While Clemson won the championship game, Alabama remains the best team of 2016 in the QPRS College Football Ratings. Lest I be accused of bias in that Alabama is indeed my alma mater, I will point out that more than two thirds of the individual math-formula rating systems carried by Massey Ratings (http://www.masseyratings.com/cf/compare.htm) all agree Alabama was the top 2016 team. This is not surprising. Alabamas sole loss came in the championship game against Clemson (14-1) while Clemsons only loss was during the regular season to Pittsburgh (8-5). Alabama won ALL but ONE of its games (against Mississippi) by a margin of more than a 7-point TD/PAT. Clemson, however, won almost half of its games this year by only 7 Points or less! Both Alabama and Clemson had very similar schedule strengths and their relative Points Fielded on Offense were also quite close but where Alabama was in a league of its own was in Points Allowed its defense only gave up 195 points in 15 games! 2016 was definitely Coach Nick Sabans strongest Alabama team to date and it ranks as the 10th greatest college football team ever since 1920 in the QPRS Top 100 College Football Team rankings. 2016 Clemson ranks as the 16th greatest team since 1920 and is the highest ranked Clemson team of all time (the 1981 Clemson Tiger national champions, for example, are ranked 79th in the Top 100.)
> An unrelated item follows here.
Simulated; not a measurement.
{"material": "amorphous Ta₆₇Ti₁₃Ge₁₂Hf₈ oxide", "family": "optical oxide films and glasses", "design": {"base": "Ta", "second": "Hf", "second_percent": 8, "third": "Ge", "third_percent": 12, "fourth": "Ti", "fourth_percent": 13}, "nominal_atomic_percent": {"Ge": 3.6, "Hf": 2.4, "O": 70.01, "Ta": 20.09, "Ti": 3.9}, "method": "The learned potential PET-MAD-S 1.6 cooled 6 melts of about 100 atoms (starting temperature 4100 to 4500 K) at 91 to 99 K/ps, with its pressure corrected to DFT's, to 45% of their starting temperature, and then to 300 K in a few ps. r²SCAN+rVV10 then relaxed each glass's atoms and volume at 0 K. Springs kept the hot anions from pairing. So fast a quench leaves more disorder than a real glass has, and the composition may really crystallise or unmix. VASP then calculated the cells in r²SCAN+rVV10 at one k-point, without spin. A cell counts as relaxed if no force is over 0.15 eV/Å. A learned potential proposes how the ions follow a strain or a field, and directions in which it slides are pinned. That can leave one cell's modulus a fifth too high. The moduli are Voigt's averages, an upper bound. Neighbours are counted within 1.32 times the cation's usual distance to its three nearest anions, and their means are over the cations. The mean bond length averages each kind of bond's median. The formation energy is from the elements' crystals and molecules, whose runs had their own cutoff and k-meshes, with no correction. The electrons' responses are plain r²SCAN's. The spectrum is of independent electrons on a finer mesh, with the empty bands raised by HSE06's shift. Tauc's line is fitted where α is 30,000 to 200,000 per cm, and no gap is given where it ends well below the cells' lowest transitions. The index is at 633 nm, from ε∞ in a finite field, with that spectrum's dispersion.", "check_against_measurements": {"summary": "Against measurements on dense films and bulk glasses of oxides and oxynitrides, this method's mean error, and its root-mean-square error in a change, were: density 1% low and 5% (45 cases); Young's modulus 18% low and 21% (29 cases); index 1% high and 3% (34 cases); dielectric constant κ 3% low and 37% (76 cases); Tauc gap 13% low and 23% (31 cases, and 1 with no value). Over amorphous materials of all sorts, they were 1% high and 2% for 50 bond lengths, and 1% high and 13% for 53 coordination numbers. No formation energy or thermal conductivity was compared.", "properties": {"density": {"bar": "met", "least_change_taken_as_resolved": "12%"}, "Young's modulus": {"bar": "missed, with an error in a change of 21% (23% among films), against a bar of 11% and 64% for predicting no change", "least_change_taken_as_resolved": "26%"}, "refractive index": {"bar": "missed, with an error in a change of 4.1% among films, against a bar of 3.5% and 19% for predicting no change", "least_change_taken_as_resolved": "7%"}, "dielectric constant κ": {"bar": "missed, with an error in a change of 37% (45% among films), against a bar of 15% and 90% for predicting no change", "least_change_taken_as_resolved": "57%"}, "Tauc gap": {"bar": "missed, with an error in a change of 23%, against a bar of 9% and 39% for predicting no change", "least_change_taken_as_resolved": "26%"}, "mean bond length": {"bar": "missed, with an error in a change of 2.7% among films, against a bar of 2% and 22% for predicting no change", "least_change_taken_as_resolved": "4%"}, "mean coordination number": {"bar": "missed, with an error in a change of 13% (15% among films), against a bar of 10% and 69% for predicting no change", "least_change_taken_as_resolved": "17%"}}}, "density_g_per_cm3": {"mean": 7.008, "standard_error": 0.137, "cells": 6}, "youngs_modulus_gpa": {"mean": 96.441, "standard_error": 6.45, "cells": 6}, "refractive_index": {"mean": 2.127, "standard_error": 0.015, "cells": 4}, "static_dielectric_constant": {"mean": 19.085, "standard_error": 1.274, "cells": 4}, "tauc_gap_ev": {"mean": 4.533, "standard_error": 0.046, "cells": 4}, "mean_coordination": {"mean": 5.578, "standard_error": 0.069, "cells": 6}, "mean_bond_length_angstrom": {"mean": 1.953, "standard_error": 0.005, "cells": 6}, "formation_energy_ev_per_atom": {"mean": -2.954, "standard_error": 0.013, "cells": 6}, "reuss_lower_bound_on_youngs_modulus_gpa": 89.388, "neighbours": {"Ge": {"O": {"number": 4.364, "median_distance_angstrom": 1.778}}, "Hf": {"O": {"number": 6.357, "median_distance_angstrom": 2.101}}, "O": {"Ge": {"number": 0.229, "median_distance_angstrom": 1.778}, "Hf": {"number": 0.212, "median_distance_angstrom": 2.101}, "Ta": {"number": 1.643, "median_distance_angstrom": 1.962}, "Ti": {"number": 0.307, "median_distance_angstrom": 1.932}}, "Ta": {"O": {"number": 5.75, "median_distance_angstrom": 1.962}}, "Ti": {"O": {"number": 5.375, "median_distance_angstrom": 1.932}}}, "spectrum": {"note": "Near and below the gap it includes the defect states that so fast a quench leaves.", "photon_energy_ev": [3.5, 4.0, 4.5, 5.0, 5.5, 6.0, 6.5, 7.0, 7.5], "epsilon_2": [0.0, 0.0, 0.037, 0.546, 2.101, 3.635, 4.907, 5.403, 5.305]}, "notes_on_the_results": {"remarks": ["HSE06's highest filled and lowest empty levels at Γ, which may be a defect's, lie 4.75, 4.26, 4.54, 4.42 eV apart in the cells. It puts the six levels on each side of the gap 1.18 eV further apart, on average, than r²SCAN does.", "Tauc's line is fitted to the cells' mean r²SCAN spectrum of independent electrons, raised by that much, where α is 30,000 to 200,000 cm⁻¹. α first reaches 10,000 cm⁻¹ at 4.65 eV and 100,000 cm⁻¹ at 5.20 eV.", "The cells' own indices are 2.097, 2.158, 2.107, 2.145, and those cells' mean density is 7.175 g/cm³."]}, "run_times": ["melt and quench on the learned potential PET-MAD-S 1.6 (with VASP's single points, to correct its pressure), 6 runs (100 atoms): 7,789 to 8,411 s each on 4 vCPUs (AMD EPYC).", "r²SCAN+rVV10 relaxation in VASP, 6 runs (100 atoms): 1,345 to 4,708 s each on 16 vCPUs (AMD EPYC, Intel Xeon).", "r²SCAN response to a field in VASP, 4 runs (100 atoms): 1,199 to 2,959 s each on 16 vCPUs (AMD EPYC, Intel Xeon).", "r²SCAN+rVV10 force constants in VASP, 4 runs (100 atoms): 968 to 1,464 s each on 16 vCPUs (AMD EPYC, Intel Xeon).", "r²SCAN+rVV10 elastic constants in VASP, 6 runs (100 atoms): 1,677 to 2,524 s each on 16 vCPUs (AMD EPYC, Intel Xeon).", "HSE06 levels in VASP, 4 runs (100 atoms): 215 to 334 s each on 16 vCPUs (AMD EPYC).", "r²SCAN optical spectrum in VASP, 4 runs (100 atoms): 557 to 1,112 s each on 16 vCPUs (AMD EPYC, Intel Xeon)."]}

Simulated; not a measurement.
{"formula": "Ag3As", "space_group": "I4/mmm", "property": "relaxed structure and formation energy", "method": {"name": "r²SCAN", "program": "dft", "known_error": "On compounds other than oxides and halides in our tests, it missed measured formation enthalpies by 0.06 eV per atom and volumes by 1.6% on average. Its competing phases and elements may have used any of our builds. Put on one zero, their energies agreed within 0.13 meV per atom in nine of ten, but about one magnetic run in fifty ended in another state."}, "notes": ["A learned potential took the relaxation's first steps, and DFT finished it. No distortion of lower symmetry was looked for, except any that an order of spins or orbitals brings, so the crystal may be unstable against one.", "The hull is built from a list of measured and predicted phases of these elements, in the same method. Most of those were relaxed by a learned potential and then loosely by DFT, which in a few left the potential's cell as it was.", "In our tests the cohesive energies of 22 transition metals missed by 0.4 eV per atom on average, and a compound carries its elements' errors in proportion.", "The states at the Fermi level are averaged over about 0.1 eV.", "A label such as Ag1 counts that element's sites, in the structure's order.", "The formation energy is relative to fcc Ag and black As (not its usual form).", "The relaxed crystal is itself among the listed phases, one from the Materials Project."], "structure": {"cell": {"a": 4.138, "c": 8.323}, "sites": [["Ag", "2a", 0, 0, 0], ["Ag", "4d", 0, 0.5, 0.25], ["As", "2b", 0, 0, 0.5]], "relaxed_in": "r²SCAN", "before_relaxation": {"source": "a calculated one from the Alexandria database", "space_group": "I4/mmm", "cell": {"a": 4.175, "c": 8.407}, "sites": [["Ag", "2a", 0, 0, 0], ["Ag", "4d", 0, 0.5, 0.25], ["As", "2b", 0, 0, 0.5]]}}, "values": {"formation_energy_eV_per_atom": 0.102, "energy_above_hull_meV_per_atom": 102, "cohesive_energy_eV_per_atom": 2.77, "band_gap_eV": 0.0, "states_at_fermi_level_per_eV_per_atom": 0.26, "unenhanced_sommerfeld_coefficient_mJ_per_K2_per_mol_of_atoms": 0.61, "density_g_per_cm3": 9.29, "volume_Å3_per_atom": 17.82, "magnetic_order": "none", "dimensions_of_bonding": 3, "is_polar": false, "nearest_neighbours_Å": {"Ag–Ag": 2.93, "Ag–As": 2.93}, "neighbours": {"Ag1": "4 As at 2.93 Å and 8 Ag at 2.93 Å", "Ag2": "8 Ag at 2.93 Å and 4 As at 2.93 Å", "As": "12 Ag at 2.93 Å [AsAg₁₂ cuboctahedron]"}, "lowest_mixture_of_other_formulas": [{"formula": "Ag", "share_of_atoms": 0.75}, {"formula": "As", "share_of_atoms": 0.25}], "energy_above_that_mixture_meV_per_atom": 102}, "notes_on_the_results": {"notes": ["Through its 4 As, Ag1 shares edges with 12 Ag, and corners with 20 Ag (Ag–As–Ag 120 to 180°). Through its 4 As, Ag2 shares edges with 10 Ag, and corners with 24 Ag (Ag–As–Ag 90 to 180°).", "Another structure of this formula, one built by analogy with a form of Ag₃Sb, in space group Pmmn, lies 16 meV per atom below the crystal. That structure has a formation energy of 0.086 eV per atom and 17.8 Å³ per atom, and is listed with 8 atoms in its primitive cell. On its own mesh of k-points, that structure's gap is zero in r²SCAN.", "No lower state came from starting with parallel spins.", "Its electrons could fill whole bands, but these overlap the next by at least 1.49 eV."]}, "run_times": {"relaxation_and_ground_state": ["The learned potential PET-MAD, first guess at the structure, which DFT may not use (4 atoms): 15 s on 4 vCPUs (Intel Xeon).", "r²SCAN single point, 4 runs (4 atoms): from 4 s (432 k-points, light settings) to 7 s (432 k-points, spin-polarised, light settings) on 4 vCPUs (Intel Xeon), summing to 23 s.", "r²SCAN relaxation (4 atoms, 600 k-points, 6 steps): 10 s on 4 vCPUs (Intel Xeon).", "r²SCAN relaxation (4 atoms, 3,200 k-points, 6 steps): 15 s on 16 vCPUs (Intel Xeon).", "r²SCAN single point with band energies (4 atoms, 600 k-points, bands at 278 k-points): 13 s on 4 vCPUs (Intel Xeon).", "Together these used 8.1 vCPU-minutes."]}}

Be aware that contests which depend on single-game results do not guarantee that the best team or competitor over an entire year will win the championship event. The Super Bowl winner has not always been the best season-long NFL team either for that matter. Playoffs exist to create buzz, sell tickets and additional advertising , but they can often skew who is best based on a thorough analysis of the results of an entire 12 to 16 game regular season. (The Chase in NASCAR auto racing was similarly devised to create artificial excitement with a reset at the end of the regular racing season but especially, to sell more tickets and create more televised advertising opportunity.)

## Commentary on 2017 Season

Alabama has won its fifth national championship title under Coach Nick Saban. Alabama during the first half of the season looked totally unstoppable. Then something happened in a few of the latter games where they had to work harder to get the win (notably Miss. St.) and then came the loss at Auburn. Some will say it was because the opponents got tougher but the previously mighty offense was slowing a bit. Was it the play calling? Was QB Jalen Hurts taking longer to make decisions after the snap, was he being too cautious or unable to find the gaps as quickly as before when forced to scramble? In the second half of the championship game against Georgia, Saban took the gamble of taking Hurts out and putting in Freshman QB Tua Tagovailoa who proved remarkably clear-headed and precise in his passing when thrown into such a high-stakes situation. Does this mean he automatically gets to be the starting quarterback at Alabama in 2018? Not so fast. There is actually a very strong argument for Alabama to have two starting quarterbacks given what very different strengths Hurts and Tagovailoa each bring to the table. They should be used interchangeably depending upon the defensive strengths of each opposing team they will face, the given situation as the game progresses, and to some extent, to keep the opponent guessing who they will face and what kind of play calling changes may come with each QB substitution. I am usually not in favor of a two-quarterback starting situation but these two particular QB's could make a very powerful argument for such an arrangement next season.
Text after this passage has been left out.